All parameters (default as well as settable) are saved using utils.saveVars('table').

Parameters :
tableFile:

text file (with one value per blank-separated columns)

tableLine:

number of line where to get the values from.

noTableOk: bool

do not raise exception if the file cannot be open; use default values

unknownOk: bool

do not raise exception if unknown column name is found in the file; assign it as well

Returns:

number of assigned parameters.

yade.utils.replaceCollider(colliderEngine)

Replaces collider (Collider) engine with the engine supplied. Raises error if no collider is in engines.

yade.utils.runningInBatch()

Tell whether we are running inside the batch or separately.

yade.utils.saveVars(mark='', loadNow=True, **kw)

Save passed variables into the simulation so that it can be recovered when the simulation is loaded again.
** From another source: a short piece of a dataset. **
First-principles data

The initial uptake of dicarbonyl(methylcyclopentadienyl)(nitrosyl)molybdenum with no inhibitor on bare Mo(110) versus hydroxylated monoclinic ZrO2(-111), with 4.5 bridging OH per nm² (at 10 Pa precursor) was studied in transition-state theory on rev-vdW-DF2//r²SCAN+rVV10 (no better than guessing on published processes) (remark: this method missed its lab check on sticking probabilities; first steps on ideal surfaces, not a film's selectivity; this approach missed its lab check on selectivity; uptake on Mo(110) may be too high), where its log10 of the uptake rate ratio of Mo(110) to ZrO2 at 150 °C equals 8.1, its log10 of the uptake rate ratio of Mo(110) to ZrO2 at 250 °C equals 7.7 and its log10 of the uptake rate ratio of Mo(110) to ZrO2 at 350 °C equals 7.4.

For example, variables a, b and c are defined. To save them, use:

>>> from yade import utils
>>> utils.saveVars('mark',a=1,b=2,c=3)
>>> from yade.params.mark import *
>>> a,b,c
(1, 2, 3)

those variables will be save in the .xml file, when the simulation itself is saved. To recover those variables once the .xml is loaded again, use

>>> utils.loadVars('mark')

and they will be defined in the yade.params.mark module

m*==True, variables will be loaded immediately after saving. That effectively makes **kw available in builtin namespace.

yade.utils.sphere(center, radius, dynamic=True, wire=False, color=None, highlight=False, material=-1, mask=1)
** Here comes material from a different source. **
We ran r2SCAN+rVV10 on one H2O molecule in a-C:H network whose H atomic fraction is 36% (represented by C96H54) (at one cell's bottleneck, in a ring of 26 C atoms, centred 1.39 Å from the nearest atom of the undisturbed glass, closest contact H to H 1.83 Å) (remark: the glass is a bond-switching model; for the intact gas, which may also react with the glass) and found that its length of the diffusive jump over the energy barrier is 7.2 Å, its maximum net displacement of a glass atom in the jump over the barrier is 0.2 Å, its diffusion barrier of that individual hop from its less stable site, with coarser settings is 1.86 eV and its hopping barrier for that one jump from its deeper minimum, using coarser settings is 1.94 eV.
When one Kr atom in HfSiO4 (amorphous) (at one cell's bottleneck, in a ring of 3 Hf, 4 Si and 7 O atoms, centred 1.6 Å from the nearest atom of the undisturbed glass, closest contact Kr to O 2.69 Å) is calculated with r2SCAN+rVV10 (remark: a learned potential made the glass), the length of the diffusive jump over the energy barrier is 4.6 Å, the maximum net displacement of a glass atom in the jump over the barrier is 0.6 Å, the diffusion barrier of that individual hop from its less stable site, with coarser settings is 1.76 eV and the hopping barrier for that one jump from its deeper minimum, using coarser settings is 2.54 eV.
When one He atom in amorphous Si3N4 (at one cell's bottleneck, in a ring of 4 Si and 4 N atoms, centred 1.62 Å from the nearest atom of the undisturbed glass, closest contact He to Si 1.78 Å) is calculated with r2SCAN+rVV10 (remark: a learned potential made the glass), the length of the diffusive jump over the energy barrier is 3.3 Å, the maximum net displacement of a glass atom in the jump over the barrier is 0.1 Å, the diffusion barrier of that individual hop from its less stable site, with coarser settings is 0.96 eV and the hopping barrier for that one jump from its deeper minimum, using coarser settings is 1.54 eV.
When one HF molecule in organosilicate glass (SiCOH) with one methyl group to each Si (modelled as Si22C22O33H66) (at one cell's bottleneck, centred 1.89 Å from the nearest atom of the undisturbed glass, closest contact H to H 2.02 Å) is calculated with r2SCAN+rVV10 (remark: the glass is a bond-switching model; a lower path may be missing; the top is approximate, as no saddle converged), the length of the diffusive jump over the energy barrier is 2.7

Create sphere with given parameters; mass and inertia computed automatically.

Last assigned material is used by default (*material*=-1), and utils.defaultMaterial() will be used if no material is defined at all.

Parameters:
  • center (Vector3) – center
  • radius (float) – radius
  • Vector3-or-None – body’s color, as normalized RGB; random color will be assigned if ``None`.
  • material
    specify Body.material; different types are accepted:
    • int: O.materials[material] will be used; as a special case, if material==-1 and there is no shared materials defined, utils.defaultMaterial() will be assigned to O.materials[0]
    • string: label of an existing material that will be used
    • Material instance: this instance will be used
    • callable: will be called without arguments; returned Material value will be used (Material factory object, if you like)
  • mask (int) – Body.mask for the body
Returns:

A Body instance with desired characteristics.
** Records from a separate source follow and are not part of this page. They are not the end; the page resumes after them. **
Q: What does r2SCAN with spin–orbit coupling give for cubic antiperovskite Ca3PN?
A: The intrinsic carrier concentration at 600 K is 7.9e+14 cm^-3 and the intrinsic carrier concentration at 900 K is 6.2e+16 cm^-3.

Task: estimate the HSE06 with spin–orbit coupling result for BiAsS3 in Pnma.
Answer: intrinsic carrier concentration at 900 K 7.3e+16 cm^-3

Q: What does r2SCAN with spin–orbit coupling give for Ba2MgP2 in Cmc21?
A: The intrinsic carrier concentration at 600 K is 3.4e+14 cm^-3 and the intrinsic carrier concentration at 900 K is 4.2e+16 cm^-3.

Q: What does HSE06 with spin–orbit coupling give for Ag2CdGeTe2Se2 in C2?
A: The intrinsic carrier concentration at 600 K is 1.7e+16 cm^-3 and the intrinsic carrier concentration at 900 K is 3.4e+17 cm^-3.

Q: What does HSE06 with spin–orbit coupling give for W2MoS6 in P3m1?
A: The intrinsic carrier concentration at 900 K is 2e+16 cm^-3.

Task: estimate the HSE06 with spin–orbit coupling result for rock-salt ScSb in Fm-3m.
Answer: intrinsic carrier concentration at 300 K 6.3e+20 cm^-3, intrinsic carrier concentration at 600 K 6.5e+20 cm^-3 and intrinsic carrier concentration at 900 K 6.8e+20 cm^-3

Q: What does r2SCAN with spin–orbit coupling give for HfNb3O6 in R-3 (remark: The undoped crystal's own electrons and holes change the coefficient by 10 μV/K or more up to 10¹⁸ per cm³ at 900 K, and the second set's often at heavier doping and lower temperature too. Those values hang on the gap, and on giving electrons and holes the same relaxation time. r2SCAN usually makes a gap too narrow. HSE06 gives these bands a gap of 2.00 eV)?
A: The intrinsic carrier concentration at 900 K is 4.1e+17 cm^-3.

Q: What does HSE06 with spin–orbit coupling give for ZnSnAsP in R3m?
A: The intrinsic carrier concentration at 300 K is 3.6e+13 cm^-3, the intrinsic carrier concentration at 600 K is 3.6e+16 cm^-3 and the intrinsic carrier concentration at 900 K is 6e+17 cm^-3.

Q: What does HSE06 with spin–orbit coupling give for LiYCu2P2 in P-3m1?
A: The intrinsic carrier concentration at 300 K is 1.4e+20 cm^-3, the intrinsic carrier concentration at 600 K is 1.5e+20 cm^-3 and the intrinsic carrier concentration at 900 K is 1.8e+20 cm^-3.

Task: estimate the HSE06 with spin–orbit coupling result for Cu2InAlSe3S in P1.
Answer: intrinsic carrier concentration at 900 K 2.4e+15 cm^-3

Task: estimate the r2SCAN with spin–orbit coupling result for NaNbN2 in R-3m.
Answer: intrinsic carrier concentration at 600 K 4.3e+14 cm^-3 and intrinsic carrier concentration at 900 K 7e+16 cm^-3

Q: What does r2SCAN with spin–orbit coupling give for MgHg2Se3 in Imm2 (remark: The undoped crystal's own electrons and holes change the coefficient by 10 μV/K or more up to 10¹⁸ per cm³ at 600 K and up to 10¹⁹ at 900 K, and the second set's often at heavier doping and lower temperature too. Those values, of which some even have their sign reversed, hang on the gap, and on giving electrons and holes the same relaxation time. r2SCAN usually makes a gap too narrow. HSE06 gives these bands a gap of 0.88 eV)?
A: The intrinsic carrier concentration at 300 K is 4.2e+14 cm^-3, the intrinsic carrier concentration at 600 K is 1.3e+17 cm^-3 and the intrinsic carrier concentration at 900 K is 1.2e+18 cm^-3.

Q: What does HSE06 with spin–orbit coupling give for HgSbAs in R3m?
A: The intrinsic carrier concentration at 300 K is 6.4e+20 cm^-3, the intrinsic carrier concentration at 600 K is 6.6e+20 cm^-3 and the intrinsic carrier concentration at 900 K is 7e+20 cm^-3.

Task: estimate the r2SCAN with spin–orbit coupling result for gamma-ZrNiH3 (remark: The undoped crystal's own electrons and holes change the coefficient by 10 μV/K or more up to 10²¹ per cm³ at 300 K, up to 10²¹ at 600 K and up to 10²¹ at 900 K, and the second set's often at heavier doping and lower temperature too. Those values hang on the overlap, and on giving electrons and holes the same relaxation time. r2SCAN can close a real gap).
Answer: intrinsic carrier concentration at 300 K 7.3e+21 cm^-3, intrinsic carrier concentration at 600 K 7.4e+21 cm^-3 and intrinsic carrier concentration at 900 K 7.5e+21 cm^-3

Task: estimate the HSE06 with spin–orbit coupling result for Ga4Se3S in P63mc.
Answer: intrinsic carrier concentration at 900 K 4.8e+14 cm^-3

Task: estimate the r2SCAN with spin–orbit coupling result for CaBi2O4 in Imma.
Answer: intrinsic carrier concentration at 900 K 3.4e+16 cm^-3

Creating default shared material if none exists neither is given:

>>> O.reset()
>>> from yade import utils
>>> len(O.materials)
0
>>> s0=utils.sphere([2,0,0],1)
>>> len(O.materials)
1

Instance of material can be given:

>>> s1=utils.sphere([0,0,0],1,wire=False,color=(0,1,0),material=ElastMat(young=30e9,density=2e3))
>>> s1.shape.wire
False
>>> s1.shape.color
Vector3(0,1,0)
>>> s1.mat.density
2000.0

Material can be given by label:

>>> O.materials.append(FrictMat(young=10e9,poisson=.11,label='myMaterial'))
1
>>> s2=utils.sphere([0,0,2],1,material='myMaterial')
>>> s2.mat.label
'myMaterial'
>>> s2.mat.poisson
0.11

Finally, material can be a callable object (taking no arguments), which returns a Material instance. Use this if you don’t call this function directly (for instance, through yade.pack.randomDensePack), passing only 1 material parameter, but you don’t want material to be shared.

For instance, randomized material properties can be created like this:

>>> import random
>>> def matFactory(): return ElastMat(young=1e10*random.random(),density=1e3+1e3*random.random())
... 
>>> s3=utils.sphere([0,2,0],1,material=matFactory)
>>> s4=utils.sphere([1,2,0],1,material=matFactory)
yade.utils.typedEngine(name)

Return first engine from current O.engines, identified by its type (as string). For example:

>>> from yade import utils
>>> O.engines=[InsertionSortCollider(),NewtonIntegrator(),GravityEngine()]
>>> utils.typedEngine("NewtonIntegrator") == O.engines[1]
True
yade.utils.uniaxialTestFeatures(filename=None, areaSections=10, axis=-1, **kw)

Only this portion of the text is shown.